## [Check your understanding]
**1)** Decide whether each statement agrees with the bug report on NFD performance, answering yes or no and quoting the words that settle it: (a) Each interest in the traffic load is for a unique name. (b) The trouble shows up only when the total load is above 100 interests/sec. (c) The clients reach the servers without going through the central router.
**2)** In one to three sentences, explain how the bug report on NFD performance accounts for interests ending up dropped at the socket layer.

====== Source passage ======

Bug #1432: Performance collapse under 400 Interests/s after 1min - NFD - NDN project issue tracking system

Actions

Copy link

Bug #1432

closed

Performance collapse under 400 Interests/s after 1min

Added by Junxiao Shi over 11 years ago. Updated over 11 years ago.

Status:

Closed

Priority:

Normal

Assignee:

Ilya Moiseenko

Category:

Tables

Target version:

v0.1

Start date:

04/01/2014

Due date:

% Done:

100%

Estimated time:

Description

Reported by John DeHart.

Under a constant load of interest traffic (where each interest is for a unique name), NFD's performance degrades to the point where it can no longer keep up with the incoming interest traffic.
Interests then start building up in the socket buffer and eventually interests start getting dropped at the socket layer.
This occurs even with a total load as low as 100 interests/sec.

Using 9 ONL hosts:

1 of the hosts is a central router
4 of the hosts are servers running ndn-traffic-server to serve content
4 of the hosts are clients running ndn-traffic to generate interests.
All the clients use the central router to get to the servers.

Each client sending a constant load of 100 Interests/sec. Total load is 400 Interests/sec on the router node. The router keeps up for about 1 minute. Then its performance starts tailing off.

====== Source material ======

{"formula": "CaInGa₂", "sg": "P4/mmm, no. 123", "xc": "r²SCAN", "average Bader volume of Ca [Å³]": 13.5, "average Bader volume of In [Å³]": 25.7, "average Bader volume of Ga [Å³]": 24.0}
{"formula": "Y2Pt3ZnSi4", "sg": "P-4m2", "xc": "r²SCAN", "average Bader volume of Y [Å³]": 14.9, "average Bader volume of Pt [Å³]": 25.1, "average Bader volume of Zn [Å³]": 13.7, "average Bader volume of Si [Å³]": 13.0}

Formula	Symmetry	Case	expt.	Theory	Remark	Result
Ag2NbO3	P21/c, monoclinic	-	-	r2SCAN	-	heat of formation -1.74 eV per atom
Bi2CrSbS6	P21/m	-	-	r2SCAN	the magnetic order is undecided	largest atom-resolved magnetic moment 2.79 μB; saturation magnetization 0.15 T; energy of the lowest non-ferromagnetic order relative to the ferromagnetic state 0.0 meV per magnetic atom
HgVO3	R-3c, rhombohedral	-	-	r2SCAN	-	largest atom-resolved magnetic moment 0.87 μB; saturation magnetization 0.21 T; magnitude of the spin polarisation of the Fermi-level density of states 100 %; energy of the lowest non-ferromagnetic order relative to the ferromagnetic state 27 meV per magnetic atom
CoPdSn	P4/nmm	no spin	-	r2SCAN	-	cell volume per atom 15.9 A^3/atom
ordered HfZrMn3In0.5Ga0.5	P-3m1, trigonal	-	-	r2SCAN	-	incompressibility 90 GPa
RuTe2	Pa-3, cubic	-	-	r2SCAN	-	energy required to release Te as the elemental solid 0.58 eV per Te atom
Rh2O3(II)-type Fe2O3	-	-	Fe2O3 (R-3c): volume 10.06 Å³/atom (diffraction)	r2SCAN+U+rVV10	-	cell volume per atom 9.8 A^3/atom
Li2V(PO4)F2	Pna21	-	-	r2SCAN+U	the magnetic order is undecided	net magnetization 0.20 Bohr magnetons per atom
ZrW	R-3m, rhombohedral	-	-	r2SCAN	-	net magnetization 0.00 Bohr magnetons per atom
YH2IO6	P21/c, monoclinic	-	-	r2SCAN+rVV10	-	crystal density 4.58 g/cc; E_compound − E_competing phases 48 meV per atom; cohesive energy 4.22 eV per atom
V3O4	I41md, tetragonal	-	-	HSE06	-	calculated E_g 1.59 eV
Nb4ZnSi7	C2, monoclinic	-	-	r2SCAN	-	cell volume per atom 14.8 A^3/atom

======

## [Expected outputs]
**1)**
(a) Yes: "each interest is for a unique name".
(b) No: "This occurs even with a total load as low as 100 interests/sec."
(c) No: "All the clients use the central router to get to the servers."

**2)** Under a constant load of interest traffic, NFD's performance degrades until it can no longer keep up with the incoming interests. They then start building up in the socket buffer, and eventually some start getting dropped at the socket layer.